If you were being encouraged to “re-evaluate your career options”, or whatever other euphemism you choose, would you not want it put that way? How very professional, how very caring, how very unlawful.
This is perhaps what the Government has in mind by its “protected conversations” proposal (see posts on 25 November and 9 December). On the face of it, it would be to both parties interest that severances were introduced through such a route rather than formal performance or capability proceedings. However, there are two points to bear in mind here. First, Mr Fife was doing the deed in 1986, at a time when the constructive dismissal law was the same as now but re-employment prospects were much greater. Second, if you strip that paragraph down to its basics, it is still a clear indication that the employee is no longer wanted on board. If it were challenged through a constructive dismissal claim, victory for the employee would seem assured.

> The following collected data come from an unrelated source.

Crystal record: Sc2AgSnN4 (P-6m2)

Sc2AgSnN4 was modelled from Sc2AgGeN4 (P-6m2; itself a randomly generated crystal) by replacing Ge by Sn.

PBEsol: plane-wave DFT (Quantum ESPRESSO), gave the structure
PET-MAD-S 1.6: machine-learned potential, relaxed for itself

Computing times, on virtual CPUs of a shared server
Method | k-points | One run
PBEsol (Quantum ESPRESSO) | 12×12×4 | 1.7 min on 8 CPUs
SCAN (VASP) | 12×12×4 | not given
PET-MAD-S 1.6 | n/a | under 1 s on 1 CPU
One run is the wall time to compute the 8-atom cell from scratch, at fixed geometry with those k-points, plus any analysis of its bands, orbitals and charges, which differs between methods.

The density of states is a broadened average over interpolated bands, and can be 20% or more from the value at the Fermi level itself.

The crystal is hexagonal (P-6m2). Its primitive cell in extended XYZ format, in Å:
8
Lattice="3.6614 0 0 -1.8307 3.1708 0 0 0 9.4112" pbc="T T T"
N 0 2.114 0
N 1.831 1.057 2.167
N 0 2.114 4.706
N 1.831 1.057 7.245
Sc 0 2.114 2.536
Sc 0 2.114 6.875
Sn 1.831 1.057 0
Ag 1.831 1.057 4.706

Method | Formation energy (eV/atom) | Volume per atom (Å³) | Bulk modulus (GPa) | Density of states at E_F (states/eV per atom)
PBEsol | −0.629 | 13.66 | n/a | 0.29
PET-MAD-S 1.6 | −0.699 | 13.82 | 153 | n/a

It has no band gap in PBEsol, and the states at the Fermi level are mainly N p and Ag d.

At 0 K, PET-MAD-S 1.6 finds no imaginary vibration in a supercell of 32 atoms.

Nevertheless, a City employer adopting the same approach now might still get away with it, especially if the employee’s previous earnings were such as to make the unfair dismissal compensatory award look like lunch money anyway. The employee may also recognise that the second least helpful thing you can do when looking for another job in the Square Mile is sue your previous employer. The first least helpful thing? To win. Quite beyond the pale for a prospective hirer.
But absent those background factors and unless and until the protected conversation idea gets off the ground, we have to caution against such an approach as a matter of law, however superficially “civilised” it appears to be.